Could I use rice wine vinegar at the start of cooking a risotto?
I dunno about rice wine vinegar, but I always make risotto with a little bit of vinegar to omit the wine. I just use a little bit of vinegar watered down to a small cup, and use accordingly more stock.
I do this because I figured it might help with the acidity, although I have never verified it.
Numbers:
I would not use any vinegar. You will not want the sour taste that vinegar will leave. You will have a better final result if you just omit the wine. If you feel like it needs a little acidity at the end add a light squeeze of lemon (or even a couple of drops of vinegar). However, I've made risotto plenty of times without wine or extra acid...no problem!
Yes, you can, although I'd suggest adding a little sugar to it to offset the sharpness of the vinegar. About 1 tsp in 3/4 cup of vinegar should do it. However, if your rice vinegar is "seasoned rice vinegar", then it already has sugar in it (and salt). Add no sugar, and decrease any salt you'd normally add by 1/2 tsp.
Other substitutes that work for the wine in risotto are lemon juice (decrease quantity, add sugar), sherry (straight up), wine vinegar (add sugar), and white grape juice. Basically the wine at the start is just adding a bit of acidity and flavor.

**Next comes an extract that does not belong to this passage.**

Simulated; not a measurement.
{"formula": "NaBH4", "space_group": "P4_2/nmc", "property": "point defect", "of": {"defect": "Li on Na's site"}, "method": {"name": "r²SCAN supercell at one k-point, searched from several starting structures in PBEsol, corrected for its size, and set against HSE06's band edges", "program": "VASP 6.6.1, with our DFT code for the band edges and the permittivity, and pydefect 0.10.1 for the correction"}, "notes": ["Charges from +4 to −2 were calculated, in a supercell of 96 atoms whose images lie 10.4 Å apart. There, at one mean-value k-point, away from Γ, VASP relaxed 25 defect structures with PBEsol, and then, with r²SCAN, the best at each charge that the defect held. A relaxation stops, often at its first step in the second functional, once it is predicted to gain under 4 meV more in the first or 8 meV in the second, and that gain is counted. One that runs out of steps may have up to 50 meV left. The size correction (after Kumagai and Oba) uses a static permittivity of 4.9 to 7.6 by axis.", "An electron that might trap itself beside it wasn't sought. This Li has no valence electron left to give once the defect's charge is 0, so at +2 and +4 the further holes are on the host's atoms. Only the nearest neighbours are listed, so longer bonds may be left out.", "The remaining notes are on the crystal's structure and ground state.", "The gap in r²SCAN is typically 20 to 30% too narrow, by our tests."], "caution": "Some of these results are doubtful; see the notes after them.", "values": {"stable_charges": null, "transition_levels": null, "formation_energy_with_fermi_level_at_valence_band_top_eV": null, "formation_energy_with_fermi_level_in_mid_gap_eV": null}, "structure": {"origin_choice": 2, "cell": {"a": 4.294, "c": 5.803}, "sites": [["Na", "2a", 0.75, 0.25, 0.75], ["B", "2b", 0.75, 0.25, 0.25], ["H", "8g", 0.25, 0.5175, 0.6295]], "relaxed_in": "r²SCAN", "starting_structure": "a calculated one from the Materials Project"}, "ground_state": {"method": "r²SCAN", "program": "our DFT code", "energy_above_hull_meV_per_atom": 0, "magnetic_order": "none"}, "notes_on_the_results": {"notes": ["The band edges are HSE06's, by our DFT code, 7.6 eV apart. Aligned by the mean electrostatic potential, HSE06's valence-band top lies 0.55 eV below r²SCAN's, and its conduction-band bottom 0.25 eV above r²SCAN's, whose gap is 6.82 eV with the supercell's settings. Unless it is said below, a deep level stays put while those edges move, so its depth changes by that edge's shift.", "The defect's levels aren't settled, since at a charge of +4 the whole cell rearranged. Started from the same rearrangement, the perfect supercell gains nothing that matters in PBEsol, so the rearrangement is the defect's own, and reaches too far for this cell.", "The study goes on without counting those runs of the defect, so none of the numbers below is settled. As the Fermi level rises through the gap, the defect's charge goes from +4 to +2, then 0. (+4/+2) isn't settled: at a charge of +3, its electron might trap itself in so polar a crystal, and no distortion that would trap it was calculated. Whatever that state's energy, the charges +4 and +2 cross 0.10 eV above the valence-band top and 7.51 eV below the conduction-band bottom. The charge of +2 may not be stable at all, since the state at a charge of +3 may lie lower. (+2/0) lies 2.24 eV above the valence-band top and 5.37 eV below the conduction-band bottom. It takes more than one electron at once (negative U), and there the charge +1 lies 0.53 eV higher with its hole self-trapped (and its self-interaction taken out).", "At a charge of 0, it has 8 H at 2.14 to 2.42 Å and 2 B at 2.70 to 2.90 Å, where Na had 12 H at 2.42 to 2.53 Å and 2 B at 2.90 Å (of which 4 H are now 2.75 to 2.93 Å away), and lies 0.4 Å off the site. At a charge of +2, it has 7 H at 1.90 to 2.07 Å and 2 B at 2.41 to 2.73 Å, where Na had 12 H at 2.42 to 2.53 Å and 2 B at 2.90 Å (of which 5 H are now 2.66 to 3.48 Å away), and lies 1.1 Å off the site, and one H atom has moved 2.3 Å off its site, and two H have formed a bond of 0.88 Å. At a charge of +4, it has 8 H at 1.89 to 2.48 Å and 4 B at 2.27 to 2.91 Å, where Na had 12 H at 2.42 to 2.53 Å and 2 B at 2.90 Å (of which 4 H are now 3.58 to 4.75 Å away), and lies 1.6 Å off the site, and 4 H atoms have moved 1.9 to 2.2 Å towards the defect's site.", "Formation energy, not settled: 0.72 eV with the Fermi level in mid-gap (−3.98 eV at the valence-band top and 0.72 eV at the conduction-band bottom), with chemical potentials, counted from the elements at 0 K, of −0.46 eV for Li and −0.10 eV for Na, in equilibrium with solid LiH from the Materials Project, solid NaH from the Materials Project and solid Na₂B₁₂H₁₂ from the Materials Project. By these energies the crystal can't form from H₂ at 1000 K and 1 bar (−0.71 eV for H), so the growth that needs the least of that gas is taken, whether or not it is the best. Where the energy is below zero, the defect would form until it had moved the Fermi level.", "At a charge of +4 and +2 at least one starting structure didn't settle, or rearranged the whole cell, and is left out.", "These further numbers aren't settled. Another state at a charge of +4 isn't counted, since the whole cell rearranged. A state at a charge of +3 isn't counted, since this method can't put a further, loosely held hole on the same footing as the trapped first one. If they are counted, then by r²SCAN's own states, at +4, +3, +2, +1 and 0, without the trapped one, (+4/+2) lies 0.68 eV above the valence-band top, and the metastable (+4/+3) lies 1.85 eV above the valence-band top. The distortion that traps the hole costs 2.33 eV, so that its light would peak at 3.57 eV.", "The remaining notes are on the crystal's structure and ground state.", "The crystal's relaxation began in space group P-42_1c with 12 atoms in the primitive cell, and ended within 0.03 Å of the higher symmetry of space group P4_2/nmc."], "on_the_method": {"known_error": "This sort of defect wasn't checked systematically, but donors' levels deeper than 0.1 eV were 0.4 eV from measured ones on average, and anion vacancies' 0.6 eV; formation energies were 0.5 eV off for Schottky and Frenkel pairs, nearly all in halides, and a like calculation of neutral oxygen vacancies was 0.8 eV off."}}, "run_times": {"this_property": ["Our DFT code, r²SCAN single point, 2 runs (12 atoms): 4 s (96 k-points) and 6 s (360 k-points) on 4 vCPUs (Intel Xeon).", "Our DFT code, HSE06 single point with band energies (12 atoms, 54 k-points, bands at 4 k-points): 17 s on 16 vCPUs (AMD EPYC).", "Our DFT code, r²SCAN single point with band energies (12 atoms, 245 k-points, bands at 4 k-points): 5 s on 4 vCPUs (Intel Xeon).", "Our DFT code, r²SCAN DFPT Γ-point phonons, permittivity and Born charges with their ground state (12 atoms, 96 k-points, further k-points of its own for the field's response): 15 s on 16 vCPUs (AMD EPYC).", "pydefect, finite-size charge corrections, 40 runs: 2 to 7 s each on 4 vCPUs, summing to 2.0 min.", "Its runs, timed or not, include those on the perfect crystal, and any on an element, but not those behind its hull of competing phases."]}}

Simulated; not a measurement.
{"series": "O replaced by 2 X (3.1 per nm², or 4/3 for each (1×1) cell of the unreconstructed face), on bare monoclinic HfO₂(-111)", "what_changes": "the halogen X", "about": "These values are gathered from the members' own records, and the series may have further members that aren't given here. A pair of members is compared in the methods that have both. The methods disagree on it if two put it in opposite orders, each by more than any stated margin, and it's otherwise too close to tell if one is within that margin. Signs are counted likewise. A percentage is null where the mean size is within the margin. Agreement between methods doesn't show that they're right.", "quantities": [{"quantity": "the mean energy of O(surface) + 2 HX(g) → 2 X(surface) + H₂O(g), in eV", "methods_and_checks": ["r²SCAN+rVV10, on the lowest structures that a search on learned potentials and DFT's relaxations found. A mean or a change counts from the starting surface. RPBE, rev-vdW-DF2 and HSE06 are single points on the r²SCAN+rVV10 structures and lattice, and of those only rev-vdW-DF2 has dispersion. The cell keeps the untreated lattice, so a modified layer can be strained. Energies have no zero-point, thermal or spin–orbit terms, and none is a barrier. These values haven't been checked against measurements."], "members": [{"member": "F", "note": "The added atoms lie on the surface, and break none of its back bonds.", "r²SCAN+rVV10": -2.39, "RPBE": -1.68, "rev-vdW-DF2": -2.08, "HSE06": -2.08}, {"member": "Cl", "note": "The added atoms lie on the surface, and break none of its back bonds.", "r²SCAN+rVV10": -1.83, "RPBE": -0.77, "rev-vdW-DF2": -1.53, "HSE06": -1.44}, {"member": "Br", "note": "The added atoms lie on the surface, and break none of its back bonds.", "r²SCAN+rVV10": -1.86, "RPBE": -0.67, "rev-vdW-DF2": -1.52, "HSE06": -1.42}], "agreement": {"margin": 0.03, "all methods": {"on_each_member's_sign": {"agree": 3, "disagree": 0}, "on_each_pair's_order": {"agree": 2, "disagree": 0, "too_close_to_tell": 1}}, "RPBE against r²SCAN+rVV10": {"on_each_member's_sign": {"agree": 3, "disagree": 0}, "on_each_pair's_order": {"agree": 2, "disagree": 0, "too_close_to_tell": 1}, "mean_difference": 0.987, "mean_absolute_difference_as_percent_of_the_mean_size": 48.7, "mean_absolute_difference_in_changes_between_members_as_percent_of_their_mean_size": 85.7}, "rev-vdW-DF2 against r²SCAN+rVV10": {"on_each_member's_sign": {"agree": 3, "disagree": 0}, "on_each_pair's_order": {"agree": 2, "disagree": 0, "too_close_to_tell": 1}, "mean_difference": 0.317, "mean_absolute_difference_as_percent_of_the_mean_size": 15.6, "mean_absolute_difference_in_changes_between_members_as_percent_of_their_mean_size": 7.1}, "HSE06 against r²SCAN+rVV10": {"on_each_member's_sign": {"agree": 3, "disagree": 0}, "on_each_pair's_order": {"agree": 2, "disagree": 0, "too_close_to_tell": 1}, "mean_difference": 0.38, "mean_absolute_difference_as_percent_of_the_mean_size": 18.8, "mean_absolute_difference_in_changes_between_members_as_percent_of_their_mean_size": 23.2}}}, {"quantity": "the rise of the vacuum level over the slab's inside, in eV", "methods_and_checks": ["r²SCAN+rVV10, on the lowest structures that a search on learned potentials and DFT's relaxations found. A mean or a change counts from the starting surface. RPBE, rev-vdW-DF2 and HSE06 are single points on the r²SCAN+rVV10 structures and lattice, and of those only rev-vdW-DF2 has dispersion. The cell keeps the untreated lattice, so a modified layer can be strained. Energies have no zero-point, thermal or spin–orbit terms, and none is a barrier. These values haven't been checked against measurements."], "members": [{"member": "F", "r²SCAN+rVV10": 0.54, "RPBE": 0.55, "rev-vdW-DF2": 0.52, "HSE06": 0.59}, {"member": "Cl", "r²SCAN+rVV10": 1.13, "RPBE": 1.16, "rev-vdW-DF2": 1.03, "HSE06": 1.17}, {"member": "Br", "r²SCAN+rVV10": 1.12, "RPBE": 1.12, "rev-vdW-DF2": 0.98, "HSE06": 1.15}], "agreement": {"margin": 0.03, "all methods": {"on_each_member's_sign": {"agree": 3, "disagree": 0}, "on_each_pair's_order": {"agree": 2, "disagree": 0, "too_close_to_tell": 1}}, "RPBE against r²SCAN+rVV10": {"on_each_member's_sign": {"agree": 3, "disagree": 0}, "on_each_pair's_order": {"agree": 2, "disagree": 0, "too_close_to_tell": 1}, "mean_difference": 0.0133, "mean_absolute_difference_as_percent_of_the_mean_size": 1.4, "mean_absolute_difference_in_changes_between_members_as_percent_of_their_mean_size": 5.1}, "rev-vdW-DF2 against r²SCAN+rVV10": {"on_each_member's_sign": {"agree": 3, "disagree": 0}, "on_each_pair's_order": {"agree": 2, "disagree": 0, "too_close_to_tell": 1}, "mean_difference": -0.0867, "mean_absolute_difference_as_percent_of_the_mean_size": 9.3, "mean_absolute_difference_in_changes_between_members_as_percent_of_their_mean_size": 20.3}, "HSE06 against r²SCAN+rVV10": {"on_each_member's_sign": {"agree": 3, "disagree": 0}, "on_each_pair's_order": {"agree": 2, "disagree": 0, "too_close_to_tell": 1}, "mean_difference": 0.04, "mean_absolute_difference_as_percent_of_the_mean_size": 4.3, "mean_absolute_difference_in_changes_between_members_as_percent_of_their_mean_size": 3.4}}}, {"quantity": "the energy to take off HfX₄(g), in eV", "methods_and_checks": ["r²SCAN+rVV10. Each value is one local removal from the lowest structure that a search found, with ligands from within 5 Å. What stays behind was only relaxed, so a value is an upper bound, and can jump by several eV between members with the atom that was within reach and how well its hole heals. All the methods share those structures, so their agreement doesn't make such a jump a trend in etching. None has been checked against a measurement. RPBE, rev-vdW-DF2 and HSE06 are single points on the r²SCAN+rVV10 structures and lattice, and of those only rev-vdW-DF2 has dispersion. The cell keeps the untreated lattice, so a modified layer can be strained. Energies have no zero-point, thermal or spin–orbit terms, and none is a barrier."], "members": [{"member": "F", "note": "Bonds cut: 6 Hf–O and 6 Hf–F. It had 1 of its 4 ligands, and took 3 from other atoms.", "r²SCAN+rVV10": 7.02, "RPBE": 3.22, "rev-vdW-DF2": 5.83, "HSE06": 5.45}, {"member": "Cl", "note": "Bonds cut: 6 Hf–O and 6 Hf–Cl. It had 1 of its 4 ligands, and took 3 from other atoms.", "r²SCAN+rVV10": 6.13, "RPBE": 1.78, "rev-vdW-DF2": 5.12, "HSE06": 4.3}, {"member": "Br", "note": "Bonds cut: 6 Hf–O and 6 Hf–Br. It had 1 of its 4 ligands, and took 3 from other atoms.", "r²SCAN+rVV10": 6.16, "RPBE": 1.58, "rev-vdW-DF2": 5.13, "HSE06": 4.22}], "agreement": {"margin": 0.03, "all methods": {"on_each_member's_sign": {"agree": 3, "disagree": 0}, "on_each_pair's_order": {"agree": 2, "disagree": 0, "too_close_to_tell": 1}}, "RPBE against r²SCAN+rVV10": {"on_each_member's_sign": {"agree": 3, "disagree": 0}, "on_each_pair's_order": {"agree": 2, "disagree": 0, "too_close_to_tell": 1}, "mean_difference": -4.24, "mean_absolute_difference_as_percent_of_the_mean_size": 65.9, "mean_absolute_difference_in_changes_between_members_as_percent_of_their_mean_size": 87.6}, "rev-vdW-DF2 against r²SCAN+rVV10": {"on_each_member's_sign": {"agree": 3, "disagree": 0}, "on_each_pair's_order": {"agree": 2, "disagree": 0, "too_close_to_tell": 1}, "mean_difference": -1.08, "mean_absolute_difference_as_percent_of_the_mean_size": 16.7, "mean_absolute_difference_in_changes_between_members_as_percent_of_their_mean_size": 20.2}, "HSE06 against r²SCAN+rVV10": {"on_each_member's_sign": {"agree": 3, "disagree": 0}, "on_each_pair's_order": {"agree": 2, "disagree": 0, "too_close_to_tell": 1}, "mean_difference": -1.78, "mean_absolute_difference_as_percent_of_the_mean_size": 27.7, "mean_absolute_difference_in_changes_between_members_as_percent_of_their_mean_size": 41.6}}}]}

The most reliable substitution, as @moscafj suggests, is probably just to omit it entirely and increase the quantity of stock.

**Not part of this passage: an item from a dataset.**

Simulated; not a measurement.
{"formula": "YNiZn2", "space_group": "Cmcm", "property": "orbital make-up of the electronic states", "method": {"name": "r²SCAN, with Löwdin's projections of the states", "program": "our DFT code", "known_error": "In our tests on 61 crystals, our DFT code and VASP agreed within 0.05 eV on a centre and 1 point on a share nine times in ten, but another choice of orbitals often changes a share by 10 to 60% of itself, and typically moves a centre by 0.1 eV, or by 0.3 for an early metal's d and 0.7 for a metal's p."}, "notes": ["Our DFT code projects the states on free atoms' orbitals, made orthogonal by Löwdin's method, and our own script averages over energy, so counts and shares are approximate.", "A shell's centre is the mean energy of the middle 80% of its filled states, over all its element's atoms, and its marks are the means around their 10% and 90% points. Its count includes its share of the bonds, so a formally empty shell has one too.", "In our tests against measurement (in arXiv:1505.05245 and arXiv:2007.11150), r²SCAN put the d states of Zn and Cd 1.6 to 3.2 eV too high.", "Energies are from the Fermi level, and states are counted down to −12 eV, or −17 for Y 4d and Zn 3d. A shell may have gaps between its marks, so its centre is a mean and needn't be a level. Weight in a distant band can pull a mark far out, and the centre too.", "Densities of states are of both spins, and are converged to about 5%, except beside narrow peaks and in dips. Those at the Fermi level are averaged over about 0.1 eV, so beside a steep edge they take in its tail.", "The d shell of Y is wide enough to take in part of the neighbours' states, so its weight in the filled states and at the Fermi level can be too high."], "caution": "Some of these results are doubtful; see the notes after them.", "structure": {"cell": {"a": 3.768, "b": 18.362, "c": 4.03}, "sites": [["Y", "4c", 0, 0.1127, 0.25], ["Ni", "4c", 0, 0.3319, 0.25], ["Zn", "4c", 0, 0.4625, 0.25], ["Zn", "4c", 0, 0.7483, 0.25]], "relaxed_in": "r²SCAN", "starting_structure": "a calculated one from the Alexandria database"}, "values": {"filled_shells": {"Y 4d": {"electrons_per_atom": 2.4, "centre_eV": -2.24, "lower_mark_eV": -5.7, "upper_mark_eV": -0.3}, "Ni 3d": {"electrons_per_atom": 9.0, "centre_eV": -1.82, "lower_mark_eV": -2.8, "upper_mark_eV": -1.1}, "Zn 3d": {"electrons_per_atom": 10.0, "centre_eV": -7.36, "lower_mark_eV": -7.8, "upper_mark_eV": -7.0}}, "states_at_the_fermi_level_per_eV_per_atom": 0.58, "mean_states_per_eV_per_atom_in_ranges_from_the_fermi_level": {"−1.5 to 0 eV": 0.68, "−0.3 to 0 eV": 0.6, "0 to 0.3 eV": 0.6, "0 to 1.5 eV": 0.58}, "shares_at_the_fermi_level_percent": {"Y 4d": 39, "Ni 3d": 20, "Zn 3d": 1, "the rest": 40}, "states_at_the_fermi_level_per_eV_per_atom_of_its_element": {"Y 4d": 0.9, "Ni 3d": 0.47, "Zn 3d": 0.011}}, "ground_state": {"method": "r²SCAN", "program": "our DFT code", "energy_above_hull_meV_per_atom": 36, "magnetic_order": "none"}, "notes_on_the_results": {"notes": ["Within 1.5 eV of the Fermi level the density of states, per eV and atom and averaged over about 0.1 eV, is highest (1.70) at the lower end of that range. Within 1.5 eV of the Fermi level it is lowest (0.48) at −0.90 eV.", "The rest of the states lies in shells that aren't named, such as most elements' outer s, or in no orbital, as between the atoms. At the Fermi level it is so large that the named shells are a poor description. Most metals' empty p shells aren't projected on, so their neighbours' counts and shares take in part of that weight.", "The remaining notes are on the crystal's structure and ground state.", "Another structure of this formula, one from OQMD in space group Cmcm too but with its atoms arranged differently, lies 32 meV per atom below the crystal."]}, "run_times": {"this_property": ["Our DFT code, r²SCAN single point with density of states (8 atoms, 900 k-points, 5,184-point k-mesh for the density of states): 26 s on 16 vCPUs (AMD EPYC)."]}}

You can use rice wine vinegar for anything that you would otherwise use red wine vinegar for, or white vinegar, like salad dressings. You could even use it as a substitute for lemon juice, in savory dishes only, carefully. It gives an Asian undertone to flavors, which is quite nice if you're aiming for that. I like to drench dimsum with it for instance.
But it's NOT a substitute for wine. Wine is never that sour. Wine may be what vinegar is made from originally, but the fermentation completely changes its qualities. Parmesan is not a substitute for milk for instance. Just please don't :-).